» **TASK DETAILS**:
Transcribe exactly the lines that fall between the one holding "DFT (r2SCAN) gives AuRh3La2" and the one holding "r²SCAN+U predicts that Mn8Ca5Sr3O24", inclusive, from the entries below.

» **GIVEN DATA**:

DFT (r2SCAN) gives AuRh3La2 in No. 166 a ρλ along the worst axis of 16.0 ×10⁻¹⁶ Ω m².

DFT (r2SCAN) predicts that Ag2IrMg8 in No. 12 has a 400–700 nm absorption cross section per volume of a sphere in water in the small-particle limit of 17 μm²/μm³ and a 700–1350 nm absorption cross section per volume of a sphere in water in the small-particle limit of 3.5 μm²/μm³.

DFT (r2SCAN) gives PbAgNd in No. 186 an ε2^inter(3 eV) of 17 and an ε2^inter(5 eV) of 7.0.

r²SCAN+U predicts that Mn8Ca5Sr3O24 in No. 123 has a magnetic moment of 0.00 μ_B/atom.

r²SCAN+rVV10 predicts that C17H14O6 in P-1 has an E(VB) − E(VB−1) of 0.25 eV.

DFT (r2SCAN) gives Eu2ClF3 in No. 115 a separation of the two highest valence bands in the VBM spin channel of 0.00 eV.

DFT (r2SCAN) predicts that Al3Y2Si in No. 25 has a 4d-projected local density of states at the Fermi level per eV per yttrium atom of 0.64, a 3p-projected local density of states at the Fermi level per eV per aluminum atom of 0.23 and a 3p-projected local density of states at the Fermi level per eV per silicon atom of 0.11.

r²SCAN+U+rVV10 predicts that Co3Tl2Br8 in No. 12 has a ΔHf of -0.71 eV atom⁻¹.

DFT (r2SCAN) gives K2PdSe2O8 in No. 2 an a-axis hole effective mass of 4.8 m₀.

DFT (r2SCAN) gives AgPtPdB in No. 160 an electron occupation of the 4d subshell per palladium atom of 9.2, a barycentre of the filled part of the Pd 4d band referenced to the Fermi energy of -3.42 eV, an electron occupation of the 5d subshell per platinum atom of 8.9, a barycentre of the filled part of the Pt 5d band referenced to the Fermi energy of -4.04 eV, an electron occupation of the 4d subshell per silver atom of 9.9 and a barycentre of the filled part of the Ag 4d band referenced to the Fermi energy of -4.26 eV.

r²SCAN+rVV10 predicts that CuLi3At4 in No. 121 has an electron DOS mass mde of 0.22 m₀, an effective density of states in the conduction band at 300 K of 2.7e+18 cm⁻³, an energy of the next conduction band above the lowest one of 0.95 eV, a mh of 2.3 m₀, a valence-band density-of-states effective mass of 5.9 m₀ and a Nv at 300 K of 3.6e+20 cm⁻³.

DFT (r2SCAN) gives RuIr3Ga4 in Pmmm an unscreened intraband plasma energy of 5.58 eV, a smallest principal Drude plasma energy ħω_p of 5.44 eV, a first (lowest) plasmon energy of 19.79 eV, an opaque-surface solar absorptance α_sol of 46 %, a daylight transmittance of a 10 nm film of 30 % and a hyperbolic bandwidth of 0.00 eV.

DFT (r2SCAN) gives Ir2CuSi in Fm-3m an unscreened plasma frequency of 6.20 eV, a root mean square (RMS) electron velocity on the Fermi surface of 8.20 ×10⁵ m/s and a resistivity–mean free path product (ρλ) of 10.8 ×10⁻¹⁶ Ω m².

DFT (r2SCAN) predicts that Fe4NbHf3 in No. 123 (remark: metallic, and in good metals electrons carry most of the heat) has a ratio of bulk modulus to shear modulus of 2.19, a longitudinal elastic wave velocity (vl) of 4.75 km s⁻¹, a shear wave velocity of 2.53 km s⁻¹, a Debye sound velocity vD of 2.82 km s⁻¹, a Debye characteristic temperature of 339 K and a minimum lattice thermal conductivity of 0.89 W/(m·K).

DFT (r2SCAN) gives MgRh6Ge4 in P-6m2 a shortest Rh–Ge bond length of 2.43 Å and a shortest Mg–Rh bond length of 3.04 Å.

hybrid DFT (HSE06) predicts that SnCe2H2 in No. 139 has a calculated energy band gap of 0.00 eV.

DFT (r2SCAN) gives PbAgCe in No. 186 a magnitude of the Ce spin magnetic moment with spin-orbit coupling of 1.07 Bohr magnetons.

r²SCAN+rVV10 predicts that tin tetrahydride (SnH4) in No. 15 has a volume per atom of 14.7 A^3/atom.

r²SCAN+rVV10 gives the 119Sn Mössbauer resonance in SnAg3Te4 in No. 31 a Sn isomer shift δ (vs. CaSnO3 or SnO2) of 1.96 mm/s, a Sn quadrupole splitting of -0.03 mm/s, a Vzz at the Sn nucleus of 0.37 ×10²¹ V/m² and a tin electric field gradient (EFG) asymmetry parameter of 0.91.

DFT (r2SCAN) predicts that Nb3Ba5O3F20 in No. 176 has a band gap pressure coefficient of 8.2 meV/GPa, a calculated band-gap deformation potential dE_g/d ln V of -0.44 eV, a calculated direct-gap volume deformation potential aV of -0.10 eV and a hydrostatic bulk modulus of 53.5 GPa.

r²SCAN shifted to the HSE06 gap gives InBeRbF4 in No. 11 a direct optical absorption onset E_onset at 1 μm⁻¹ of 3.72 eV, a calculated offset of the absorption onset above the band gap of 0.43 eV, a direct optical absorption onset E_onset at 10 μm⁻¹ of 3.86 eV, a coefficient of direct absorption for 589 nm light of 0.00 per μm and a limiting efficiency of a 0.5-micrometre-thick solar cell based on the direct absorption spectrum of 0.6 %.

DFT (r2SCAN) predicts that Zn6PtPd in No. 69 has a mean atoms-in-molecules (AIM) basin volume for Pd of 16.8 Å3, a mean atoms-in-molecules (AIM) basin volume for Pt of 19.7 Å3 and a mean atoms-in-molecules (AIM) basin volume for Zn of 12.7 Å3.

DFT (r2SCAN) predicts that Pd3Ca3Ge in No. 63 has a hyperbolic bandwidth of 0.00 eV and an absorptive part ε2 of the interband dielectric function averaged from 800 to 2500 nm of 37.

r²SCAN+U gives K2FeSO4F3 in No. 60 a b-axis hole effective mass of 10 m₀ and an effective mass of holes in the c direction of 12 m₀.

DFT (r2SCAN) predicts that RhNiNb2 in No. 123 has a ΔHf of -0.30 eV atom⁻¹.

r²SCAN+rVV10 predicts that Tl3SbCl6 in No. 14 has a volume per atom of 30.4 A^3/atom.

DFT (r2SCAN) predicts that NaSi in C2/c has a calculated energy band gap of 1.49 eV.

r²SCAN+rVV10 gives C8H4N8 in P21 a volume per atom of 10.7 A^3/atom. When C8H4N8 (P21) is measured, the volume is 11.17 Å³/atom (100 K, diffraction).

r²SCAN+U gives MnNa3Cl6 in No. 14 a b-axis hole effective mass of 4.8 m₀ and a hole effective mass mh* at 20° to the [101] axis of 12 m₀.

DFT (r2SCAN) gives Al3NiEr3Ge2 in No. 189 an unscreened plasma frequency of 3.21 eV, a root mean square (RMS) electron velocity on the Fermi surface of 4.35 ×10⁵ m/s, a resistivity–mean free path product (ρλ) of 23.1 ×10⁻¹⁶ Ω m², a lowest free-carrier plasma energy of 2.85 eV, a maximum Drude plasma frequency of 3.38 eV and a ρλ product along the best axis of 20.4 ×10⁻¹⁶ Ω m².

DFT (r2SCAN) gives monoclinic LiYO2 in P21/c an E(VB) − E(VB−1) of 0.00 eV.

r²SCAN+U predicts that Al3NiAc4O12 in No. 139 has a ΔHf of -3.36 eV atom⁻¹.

* * *

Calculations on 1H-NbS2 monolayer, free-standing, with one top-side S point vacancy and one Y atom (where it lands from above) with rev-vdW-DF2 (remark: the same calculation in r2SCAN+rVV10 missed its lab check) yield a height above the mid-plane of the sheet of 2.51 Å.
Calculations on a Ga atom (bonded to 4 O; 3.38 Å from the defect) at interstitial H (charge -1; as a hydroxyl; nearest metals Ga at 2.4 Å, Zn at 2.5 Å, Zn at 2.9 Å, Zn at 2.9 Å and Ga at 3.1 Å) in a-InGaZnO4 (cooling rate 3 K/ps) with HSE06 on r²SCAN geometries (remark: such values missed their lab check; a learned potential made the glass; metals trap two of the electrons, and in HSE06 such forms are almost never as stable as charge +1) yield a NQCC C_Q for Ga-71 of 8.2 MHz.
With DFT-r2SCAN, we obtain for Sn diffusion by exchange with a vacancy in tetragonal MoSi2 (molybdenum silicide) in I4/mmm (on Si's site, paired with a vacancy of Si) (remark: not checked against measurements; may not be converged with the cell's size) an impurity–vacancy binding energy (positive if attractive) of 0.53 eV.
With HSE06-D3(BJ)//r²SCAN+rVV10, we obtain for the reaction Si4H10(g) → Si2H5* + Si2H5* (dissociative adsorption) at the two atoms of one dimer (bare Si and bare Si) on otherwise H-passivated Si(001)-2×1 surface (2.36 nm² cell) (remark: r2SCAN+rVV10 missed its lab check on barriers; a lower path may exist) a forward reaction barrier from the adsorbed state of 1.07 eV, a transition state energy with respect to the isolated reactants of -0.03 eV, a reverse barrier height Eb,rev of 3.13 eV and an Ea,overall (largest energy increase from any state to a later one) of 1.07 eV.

...

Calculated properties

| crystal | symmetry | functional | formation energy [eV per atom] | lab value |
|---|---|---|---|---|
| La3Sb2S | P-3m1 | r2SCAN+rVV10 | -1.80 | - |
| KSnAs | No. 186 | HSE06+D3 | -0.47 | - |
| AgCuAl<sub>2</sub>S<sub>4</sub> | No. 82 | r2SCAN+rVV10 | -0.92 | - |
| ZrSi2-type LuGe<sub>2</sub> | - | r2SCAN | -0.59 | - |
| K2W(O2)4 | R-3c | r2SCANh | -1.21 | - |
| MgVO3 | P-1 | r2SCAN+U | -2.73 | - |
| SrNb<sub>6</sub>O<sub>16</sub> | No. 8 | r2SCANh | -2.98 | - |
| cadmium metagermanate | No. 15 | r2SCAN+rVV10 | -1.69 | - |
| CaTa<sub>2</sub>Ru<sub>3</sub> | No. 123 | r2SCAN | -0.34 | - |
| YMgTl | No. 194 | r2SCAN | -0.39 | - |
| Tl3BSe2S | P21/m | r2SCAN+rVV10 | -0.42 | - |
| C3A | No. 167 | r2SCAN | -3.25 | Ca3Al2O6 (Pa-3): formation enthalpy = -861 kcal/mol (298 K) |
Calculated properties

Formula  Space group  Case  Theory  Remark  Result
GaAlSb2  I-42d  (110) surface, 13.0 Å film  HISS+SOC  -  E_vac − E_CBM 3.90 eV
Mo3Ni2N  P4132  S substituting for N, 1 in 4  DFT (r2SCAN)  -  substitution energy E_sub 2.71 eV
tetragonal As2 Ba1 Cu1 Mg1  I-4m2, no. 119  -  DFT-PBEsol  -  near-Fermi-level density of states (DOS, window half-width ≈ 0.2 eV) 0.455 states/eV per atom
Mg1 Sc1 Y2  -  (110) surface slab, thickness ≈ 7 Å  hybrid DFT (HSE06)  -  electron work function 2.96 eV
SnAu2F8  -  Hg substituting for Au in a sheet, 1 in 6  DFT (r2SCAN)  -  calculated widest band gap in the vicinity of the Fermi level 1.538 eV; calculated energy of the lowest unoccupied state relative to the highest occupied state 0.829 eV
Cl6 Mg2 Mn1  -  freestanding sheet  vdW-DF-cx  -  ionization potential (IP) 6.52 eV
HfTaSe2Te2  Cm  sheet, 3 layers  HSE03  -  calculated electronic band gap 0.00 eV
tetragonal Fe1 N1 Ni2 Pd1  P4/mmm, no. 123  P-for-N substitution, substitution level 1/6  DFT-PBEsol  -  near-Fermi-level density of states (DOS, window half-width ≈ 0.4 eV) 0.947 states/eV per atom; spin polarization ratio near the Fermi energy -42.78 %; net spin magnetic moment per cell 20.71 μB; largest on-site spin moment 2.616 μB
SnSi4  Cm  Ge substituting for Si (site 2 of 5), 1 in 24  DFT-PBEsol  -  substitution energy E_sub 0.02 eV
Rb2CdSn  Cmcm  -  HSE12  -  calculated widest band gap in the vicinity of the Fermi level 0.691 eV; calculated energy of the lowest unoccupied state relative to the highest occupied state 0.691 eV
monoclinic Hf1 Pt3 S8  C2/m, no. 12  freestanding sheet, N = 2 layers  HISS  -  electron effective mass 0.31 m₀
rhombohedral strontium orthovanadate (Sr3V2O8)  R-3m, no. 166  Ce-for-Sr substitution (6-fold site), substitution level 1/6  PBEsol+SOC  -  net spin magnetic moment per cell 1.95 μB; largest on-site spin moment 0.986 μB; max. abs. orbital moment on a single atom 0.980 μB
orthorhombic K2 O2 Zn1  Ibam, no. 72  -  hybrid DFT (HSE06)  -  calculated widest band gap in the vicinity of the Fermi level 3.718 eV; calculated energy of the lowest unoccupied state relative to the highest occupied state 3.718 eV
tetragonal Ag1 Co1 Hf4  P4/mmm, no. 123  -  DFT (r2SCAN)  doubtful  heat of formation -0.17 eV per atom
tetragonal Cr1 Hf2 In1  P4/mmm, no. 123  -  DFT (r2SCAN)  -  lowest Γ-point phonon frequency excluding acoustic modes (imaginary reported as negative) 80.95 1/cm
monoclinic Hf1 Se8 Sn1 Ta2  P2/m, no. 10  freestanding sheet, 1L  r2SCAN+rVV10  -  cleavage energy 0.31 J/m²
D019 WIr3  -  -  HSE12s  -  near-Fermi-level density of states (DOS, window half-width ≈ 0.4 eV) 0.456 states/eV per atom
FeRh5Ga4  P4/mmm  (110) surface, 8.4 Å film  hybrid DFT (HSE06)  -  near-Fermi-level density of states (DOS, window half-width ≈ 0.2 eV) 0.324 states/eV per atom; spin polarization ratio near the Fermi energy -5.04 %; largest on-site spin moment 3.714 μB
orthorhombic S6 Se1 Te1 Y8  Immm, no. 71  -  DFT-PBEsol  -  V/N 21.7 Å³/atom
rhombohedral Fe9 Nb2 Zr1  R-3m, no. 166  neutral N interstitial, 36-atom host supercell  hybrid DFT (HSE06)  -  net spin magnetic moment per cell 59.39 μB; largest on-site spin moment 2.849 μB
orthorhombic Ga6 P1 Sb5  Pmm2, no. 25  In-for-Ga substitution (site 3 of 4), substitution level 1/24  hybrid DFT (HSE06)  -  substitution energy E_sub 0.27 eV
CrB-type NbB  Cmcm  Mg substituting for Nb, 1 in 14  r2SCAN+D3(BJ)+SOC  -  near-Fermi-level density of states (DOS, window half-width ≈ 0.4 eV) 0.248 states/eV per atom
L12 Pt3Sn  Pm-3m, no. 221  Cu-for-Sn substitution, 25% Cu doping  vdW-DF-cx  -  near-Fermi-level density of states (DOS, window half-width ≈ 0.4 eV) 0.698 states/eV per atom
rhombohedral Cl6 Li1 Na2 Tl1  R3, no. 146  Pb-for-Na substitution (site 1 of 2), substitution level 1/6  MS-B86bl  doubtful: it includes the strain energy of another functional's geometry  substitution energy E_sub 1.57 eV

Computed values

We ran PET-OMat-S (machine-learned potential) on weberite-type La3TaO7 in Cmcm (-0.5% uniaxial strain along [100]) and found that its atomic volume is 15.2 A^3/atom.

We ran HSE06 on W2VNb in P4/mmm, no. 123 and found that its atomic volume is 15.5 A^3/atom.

» **RESPONSE TO THE EXERCISE**:
DFT (r2SCAN) gives AuRh3La2 in No. 166 a ρλ along the worst axis of 16.0 ×10⁻¹⁶ Ω m².

DFT (r2SCAN) predicts that Ag2IrMg8 in No. 12 has a 400–700 nm absorption cross section per volume of a sphere in water in the small-particle limit of 17 μm²/μm³ and a 700–1350 nm absorption cross section per volume of a sphere in water in the small-particle limit of 3.5 μm²/μm³.

DFT (r2SCAN) gives PbAgNd in No. 186 an ε2^inter(3 eV) of 17 and an ε2^inter(5 eV) of 7.0.

r²SCAN+U predicts that Mn8Ca5Sr3O24 in No. 123 has a magnetic moment of 0.00 μ_B/atom.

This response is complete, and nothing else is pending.